His uncle wants to know why officers couldn't have found another way to disarm him.

"That's a big price to pay for having some kind of a weapon. He wouldn't hurt anyone, I know that. He couldn't hurt a fly if he tried," said Disbrowe.

"I phoned the mayor's office and I want some answers," he said.

He said Pardy was born in Winnipeg but was apprehended by Child and Family Services when he was very young, and was then adopted by a family in Happy Valley-Goose Bay, N.L.

Pardy came back to Winnipeg last year to reconnect with his father, Disbrowe's brother, who died six months later. 

"He should do better. He comes from an awesome family. His dad was an RCMP for 15 years. What happened?"

Disbrowe said his nephew fell in with the wrong crowd and had gotten into drugs since coming to Winnipeg.

He said Pardy has a young son in Newfoundland and Labrador.

'We were glad the police were here'

The shooting happened just before 12:30 p.m. Monday in a second-floor downtown skywalk connected to the Winnipeg police headquarters building.

Witnesses said Pardy was acting strangely when he was approached by officers in a Subway restaurant located in the skywalk. Pardy left the restaurant and walked into an optometrist's office next door, armed with a metal pole that had a blade taped to the end.

"It was a spear, is the best way to describe it," said optometrist Robert Lecker.

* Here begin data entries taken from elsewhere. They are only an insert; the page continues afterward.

First-principles data

With HISS, we obtain for Ru-site Mn (site 1 of 2) in TiTaRu₂ in Cmmm (1 out of 12) an electronic density of states near the Fermi level (within about 0.4 eV) of 0.343 states/eV per atom.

Sc6Te3S2 (space group C2); DFT-r2SCAN; elastic-constant Debye temperature T_D 297.8 K
barium silver aluminum selenide (BaAg2AlSe4) (space group I222); DFT-PBEsol; elastic-constant Debye temperature T_D 201.8 K
FeMo5Co intermetallic (space group Amm2); EAM (force field); elastic-constant Debye temperature T_D 431.8 K
ScZrZn3 (space group Cmcm); DFT-PBEsol; elastic-constant Debye temperature T_D 356.0 K
Zr2Pt3Si4 (space group Cmce); DFT-PBEsol; elastic-constant Debye temperature T_D 373.7 K
BaSrZnSeO6 (space group F-43m); BEEF-vdW; elastic-constant Debye temperature T_D 433.5 K
Sn5CGe4 (space group I-4); PET-MAD-S 1.6 (machine-learned potential); elastic-constant Debye temperature T_D 263.9 K
thallium aluminum gallium selenide (Tl2AlGaSe4) (space group I-42m); DFT-PBEsol; elastic-constant Debye temperature T_D 179.2 K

DFT results

Within r²SCAN, SnCdLi2S4 in I-42m, no. 121 ((001) in-plane biaxial strain of +1.5%) is found to have an atomic volume of 22.9 Å3/atom. Measurements on unstrained SnCdLi2S4 (Pmn21) find a volume of 22.48 Å³/atom (296 K, diffraction). Within PET-MAD-S 1.6 (machine-learned potential), Ir4YSc in F-43m, no. 216 is found to have an atomic volume of 17.3 Å3/atom. Within r²SCAN, CdSiF6 in R-3, no. 148 ((10-10) in-plane biaxial strain of -1%) is found to have an atomic volume of 12.1 Å3/atom. Within r²SCAN, InB4NAs4 in R3m, no. 160 is found to have an atomic volume of 14.2 Å3/atom. Within r²SCAN, ordered ZnS0.25Te0.75 in Amm2, no. 38 is found to have an atomic volume of 26.2 Å3/atom. Within r²SCAN, Zn2IrCd in I-4m2, no. 119 is found to have an atomic volume of 15.1 Å3/atom. Within rev-vdW-DF2, Si2Br in R-3m, no. 166 is found to have an atomic volume of 24.7 Å3/atom. Cd5MgS4Te2 in Cm, no. 8 was studied in HSE06, where its atomic volume equals 28.1 Å3/atom.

Lecker said Pardy was waving the weapon around, even though officers with guns drawn were telling him to drop it.

"We were glad the police were here. That's really how it shakes out."

Lecker said Pardy was shot twice, but still refused to co-operate and needed to be restrained by police. 

Had been 'fibbing' to family, says aunt

Pardy doesn't have a criminal record in Winnipeg, but his aunt, Barbara Disbrowe, said he is no stranger to the law on the East Coast.

"He's been incarcerated twice. He's been in trouble ongoing and it got worse here in Winnipeg. He's been associated with drugs beforehand, apparently, that we didn't know of," she said.

"Apparently he's been fibbing to our side of the family," she said. 

As is the protocol in any police-involved shooting, the Independent Investigation Unit is investigating.